What motivates consumers? O'Donnell said the number-one reason, by far, is no annual fee. Online account management is second. "Good customer service is another primary reason, and you're known for it. The next two are flexible rewards followed by low APR. If I'm a transactor, I want rewards. If I'm a revolver, I want low APR."

• Understanding the credit card lifecycle. There are five steps to the lifecycle of credit cards, said O'Donnell: acquire, engage, grow, intervene and retain. He placed most of his emphasis on the first three.

"What you need is a highly relevant and targeted acquisition strategy," he said. "But that doesn't mean giving everyone a credit card. It means taking advantage of the relationships you have with members to help them. And one way to do that is about the right credit card offer. You want and your employees want to help members improve their financial lives."

O'Donnell urged credit unions to recognize that consumers shop for credit card offers online, and that 23% of consumers who search online are much more likely to submit an application.

"They may or may not be creditworthy and may or may not be the people you want, but there is a high percentage of people out there looking for credit," he said.

That means responding to consumer preferences. "Think about apps. That was a business that didn't exist just a few years ago. So one thing you need to ask yourself is where am I online? How am I promoting my brand online? It's not just the millenials. The Baby Boomers do a lot online. You need to think about how you're going to act in a mobile world."

'They Want The T-Shirt'

A particular weakness, O'Donnell said, lies in the engagement step. "You've got to take steps that encourage people to use the card-not just to get the card. The sweet spot comes in the first few months in getting someone active. And there is a difference between incenting someone and someone who is loyal."

The next question to ask, said O'Donnell is how members are using their cards. "It used to be that credit unions had about two-thirds revolvers vs. one-third transactors, but that has changed over the past few years. Now it's about a 50/50 mix. That's very good for you.

Acquisition is only as good as the activation, noted O'Donnell. Members must be "persuaded" to use their new cards. "The key metric when putting out a new credit card account is what steps are you taking over the next few weeks to make sure the member has activated."
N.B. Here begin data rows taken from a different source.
Nb$_{3}$MoS$_{8}$ (space group #25), -1% uniaxial deformation along [001] by rev-vdW-DF2 => energy relative to the unstrained structure 1.163 meV/atom, uniaxial tensile stress (negative in compression) -1.662 GPa
Mg$_{3}$Be$_{3}$Zn$_{2}$S$_{8}$ (space group #12), 8 GPa by DFT-PBE => conduction-band effective mass 0.38 m_e
ordered In$_{0.5}$Al$_{0.5}$Bi (space group #156) by PBE+D3(BJ) (remark: without LO-TO splitting) => highest-frequency Γ mode without LO–TO splitting 278 cm-1
LuGaO$_{3}$ (space group #194), -2.4% uniaxial deformation along [1$\bar{1}$00] by MACE-MPA-0+D3(BJ) (machine-learned potential) => energy relative to the unstrained structure 3.494 meV/atom, uniaxial tensile stress (negative in compression) -3.844 GPa
YbMn$_{2}$SbBi (space group #156), +0.8% uniaxial deformation along [0001] by MACE-MPA-0 (machine-learned potential) => energy relative to the unstrained structure 0.207 meV/atom, uniaxial tensile stress (negative in compression) 0.320 GPa
WCu$_{5}$ (space group #167) by DFT-PBE => E$_{form}$ 0.34 eV atom⁻¹
BaCaZr$_{2}$O$_{6}$ (space group #25) by DFT-PBEsol (remark: without LO-TO splitting) => highest-frequency Γ mode without LO–TO splitting 744 cm-1
CdGeN$_{2}$ (space group #160), lattice fixed to that of CdSiN$_{2}$ by DFT-PBE (remark: doubtful) => density of states within about 0.2 eV of the Fermi energy 0.067 states/eV per atom
thiospinel CuTi2S4 (space group Fd-3m), +2% biaxial strain in the (001) plane by GFN1-xTB (tight binding) => density of states within about 0.4 eV of the Fermi energy 1.028 states/eV per atom, energy relative to the unstrained structure 4.717 meV/atom, average of the two in-plane principal stresses (tension taken as positive) 2.014 GPa
TiMoAl$_{4}$ (space group #13) by DFT (r2SCAN) => density of states within about 0.4 eV of the Fermi energy 0.588 states/eV per atom
ZnSiN$_{2}$ (space group #156) by optB88-vdW => C13 75.30 GPa, C33 379.3 GPa, C44 71.82 GPa, VRH Poisson's ratio 0.263, longitudinal sound velocity v$_{l}$ (polycrystalline) 7.805 km/s, S-wave velocity of the polycrystalline material 4.424 km/s
SnGe$_{2}$ (space group #156) by DFT-PBEsol => density of states within about 0.4 eV of the Fermi energy 0.121 states/eV per atom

"One thing that's critical is follow up communications through multiple channels: card carrier, letter or e-mail, followed by personal phone call," continued O'Donnell. "Give them an incentive not to get the card, but to use the card. You earn the incentive when they use it, i.e., a $5 gift card or a merchant discount offer. Lots of merchants would love to do a cross-promotion with the credit union. This is a great opportunity local credit unions have that big banks do not."